We finally left home and headed West on the much awaited trip to the Eyre Peninsula. We decided on a long run on the first couple of days and stopped overnight in Serviceton where we had previously stayed. It is a quite community run camp at the recreation reserve, powered site is $15, unpowered $10. Apparently the prices are going up after Easter so next time I think we will stop at the free camp at Bordertown 20km up the road. Click here for my previous post on Serviceton and its old railway station.
After three previous trips to South Australia we reluctantly passed the turnoffs to some favourite locations previously visited including the Limestone Coast, Florieu Peninsula and the Barossa Valley. “Someone” (Anyone, that one or the other one???) supposedly told Alan the road through Adelaide was all freeway – well either “someone” lied or the GPS lied because after negotiating the Adelaide Hills we did cop some annoying city traffic .
Once through Adelaide we passed rocky hills which should never have been cleared and were soon back in wheat and sheep country interrupted occasionally by salt bush and pink salt lakes. The hillside was covered in the biggest wind farm we have seen on our travels so far.
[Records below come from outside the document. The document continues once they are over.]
DFT results

crystal & case & theory & remark & energy change of the overall reaction per etched atom [eV] \\
\hline
non-crystalline AlF3 & reaction Al* + 3 F* + 2 H(Me2amd)(g) → Al vacancy + AlF(Me2amd)2(g) + 2 HF(g) (Me2amd = N,N'-dimethylacetamidinate) at a top Al atom (originally bonded to 5 F), in-plane supercell area: 1.39 nm2 & ωB97M-V//r2SCAN+rVV10 & r2SCAN+rVV10 missed its lab check on which materials etch; one site of one small amorphous model & 4.42 \\
amorphous HfO2 with 6.7 F per nm² & reaction Hf* + 4 F* + 2 HBr(g) → Hf vacancy + HfF2Br2(g) + 2 HF(g) at a top Hf atom (originally bonded to 5 F and 1 O), 1.19 nm² cell & rev-vdW-DF2//r2SCAN+rVV10 & r2SCAN+rVV10 missed its lab check on which materials etch; one patch of a glass that a learned potential made; the surface is metastable, as it has a lower form & 3.84 \\
fluorinated (0001)-oriented alpha-phase Al2O3, fluorine areal density 15.3×10¹⁴ cm⁻² & reaction Al* + 3 F* + CF3COOH(g) → Al vacancy + AlF2(CF3COO)(g) + HF(g) at a top Al atom (originally bonded to 3 O and 3 F), in-plane supercell area: 1.37 nm2 & ωB97M-V//r2SCAN+rVV10 & r2SCAN+rVV10 missed its lab check on which materials etch & 4.46 \\
HfF4(100) with one added HfF4 unit & reaction Hf* + 4 F* + 2 HCl(g) → HfF2Cl2(g) + 2 HF(g) at the added Hf atom (originally bonded to 6 F), 1.52 nm² cell & RPBE//r2SCAN+rVV10 & r2SCAN+rVV10 missed its lab check on which materials etch & 0.31 \\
DFT results

Compound  Space group  Theory  Plasma frequency of the conduction electrons [eV]
barium germanide (BaGe)  Cmcm, #63  r2SCAN, from the optical spectrum  1.84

The turnoff to the notorious Snowtown of Bodies in the Barrels fame tickled my warped sense of humour when the turnoff had a brown tourist sign to the “Big Blade”…..
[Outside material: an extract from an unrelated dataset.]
Computed values

Calculations on Sr3IrFeO6 [R-3c] with PBE+U yield a maximum site-projected spin moment of 4.180 Bohr magnetons. Measurements on unstrained CsVBr3 (CsNiCl3 type, P63/mmc) find an ordered moment of 1.8 μB (for V, extrapolated to 0 K, neutron diffraction). With GGA-PBEsol, we obtain for CsVBr3 [P6_3/mmc] ((10-10)-plane biaxial strain: +4.5%, cell clamped out of plane) (remark: not the ground state) a maximum site-projected spin moment of 2.499 Bohr magnetons, a strain energy per atom of 13.63 meV/atom and an average in-plane stress (tensile positive) of 1.395 GPa. With PBE+U, we obtain for Pb2ZnV2O8 [Cmce] a maximum site-projected spin moment of 0.000 Bohr magnetons. With r²SCAN, we obtain for VCuBr2F [P2/m] (pressure: 2.5 GPa) a maximum site-projected spin moment of 2.647 Bohr magnetons. Calculations on TiMnS4 [P21/c] with HSE yield a maximum site-projected spin moment of 3.605 Bohr magnetons. Calculations on Mg2Ir5CoB2 [P4/mbm] with GGA-PBE yield a maximum site-projected spin moment of 1.920 Bohr magnetons. Calculations on Ag2TlCrF6 [P4/mnc] with PBE+U yield a maximum site-projected spin moment of 2.920 Bohr magnetons. Calculations on LiMnGe2O6 [C222] with r²SCAN yield a maximum site-projected spin moment of 3.640 Bohr magnetons. Calculations on Co2Si [Fm-3m] (FM state) with revPBE yield a maximum site-projected spin moment of 0.268 Bohr magnetons. With r²SCAN, we obtain for Ag2Mn2OF6 [Fd-3m] a maximum site-projected spin moment of 4.260 Bohr magnetons. With PBE+U, we obtain for Ba3MnV2O9 [P6_3/mmc] a maximum site-projected spin moment of 4.550 Bohr magnetons. With PBE+U, we obtain for Gd2GaAl5 [Cmcm] a maximum site-projected spin moment of 6.950 Bohr magnetons. Experimentally, unstrained V2O3 (R-3c) has an ordered moment of 1.2 μB (for V). With LDA, we obtain for corundum V2O3 [R-3c] (+2.4% uniaxial strain along [0001]) a maximum site-projected spin moment of 1.078 Bohr magnetons. Calculations on CdCoO2 [P-4m2] (-0.5% uniaxial strain along [110]) with GGA-PBEsol yield a maximum site-projected spin moment of 2.305 Bohr magnetons, a strain energy per atom of 0.030 meV/atom and a uniaxial stress (tension positive) of -0.110 GPa. With r²SCAN, we obtain for RbNa2Fe2F7 [I4/mmm] a maximum site-projected spin moment of 3.660 Bohr magnetons. Calculations on Li2MoF6 [P42/mnm] (on the lattice of Li2CrF6) with GGA-PBEsol yield a maximum site-projected spin moment of 1.682 Bohr magnetons. Calculations on perovskite RbMnF3 (under biaxial strain of -4.5% in the (001) plane) with BLYP+U yield a maximum site-projected spin moment of 4.609 Bohr magnetons. Experiment gives FeTe (P4/nmm) an ordered moment of 2 μB (for Fe). Calculations on FeTe [P6_3/mmc] with HSE (remark: not the ground state) yield a maximum site-projected spin moment of 3.329 Bohr magnetons. With LDA+U, we obtain for MnCl2 [C2/m] (+3% shear strain between [010] and [100]) a maximum site-projected spin moment of 4.569 Bohr magnetons. With r²SCAN, we obtain for CsCl-type HfCo (remark: not the ground state; doubtful) a maximum site-projected spin moment of 1.418 Bohr magnetons. Calculations on Mn2NbVO7 [Ima2] with r²SCAN yield a maximum site-projected spin moment of 4.550 Bohr magnetons. Calculations on Li2FeO3 [Cmc21] with LDA+U yield a maximum site-projected spin moment of 3.327 Bohr magnetons. Measurements on unstrained AgCrS2 (R3m) find an ordered moment of 2.66 μB (for Cr, 1.5 K, neutron powder diffraction). Calculations on AgCrS2 [R3m] (-2% biaxial strain in the (0001) plane) with HSEsol yield a maximum site-projected spin moment of 2.745 Bohr magnetons. Experiment gives unstrained YCrO3 (Pnma) an ordered moment of 2.96 μB (for Cr, 4.2 K). Calculations on YCrO3 [Pnma] (-1.5% biaxial strain in the (001) plane) with WC (remark: not the ground state) yield a maximum site-projected spin moment of 2.662 Bohr magnetons.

After some quick research on Wikicamps we avoided the RV stop at Port Pirie and set up camp at Lawrie Park about 10km NE of Port Pirie. Nice quiet free spot with about ten rigs. Flushing toilets, BBQ shelter and not much else, just how we like it! We reminisced how much our travel habits had changed in the last 8 years of caravanning – I used to research caravan parks months in advance of our trips, whereas today we did not decide where to stay the night until ten minutes before we got there.
After the long run over the first couple of days we stayed two nights at Lawrie Park. Neither of us had been in this area before so we spent half a day exploring Port Pirie. It is a strange place, quite a historic town with some lovely old buildings, but like many other industrial towns it is rather lacking in charm and good vibes. We visited the National Trust Museum which is located across three buildings including the old railway station. I climbed up a couple of flights of rickety ladders to reach the top of the station which has some nice views across the town. The other buildings are the old court house and police station.
The town does have a nice area along the water, with nice gardens, shade sails/shed and a strange looking sculpture.
After the cold weather in Victoria we packed too many winter woollies so we had to buy some extra singlets and shorts to accommodate the pleasantly warmer weather – lovely blue skies and high twenties. After stocking up supplies we headed back to our campground for some much needed R&R and a stroll around the nearby nature reserve.
Lawrie Reserve about 10km North of Port Pirie
Accommodation Rating – 3.5/5
|Location||About 10km from port Pirie|
|Facilities||Flush toilets and BBQ shelter. Town water|
|Dog Walks||Lots, but beware of snakes – someone left a VERY large tiger snake skin on the BBQ table.|
|Local Services||Did not see any local shops but all services are available in Port Pirie about 10km away|
|Comment||Plenty of room, only a few trees for shade and expect it would be very hot in summer
Good phone and TV signal
Seems to be along the local hoon route which made it a bit noisy.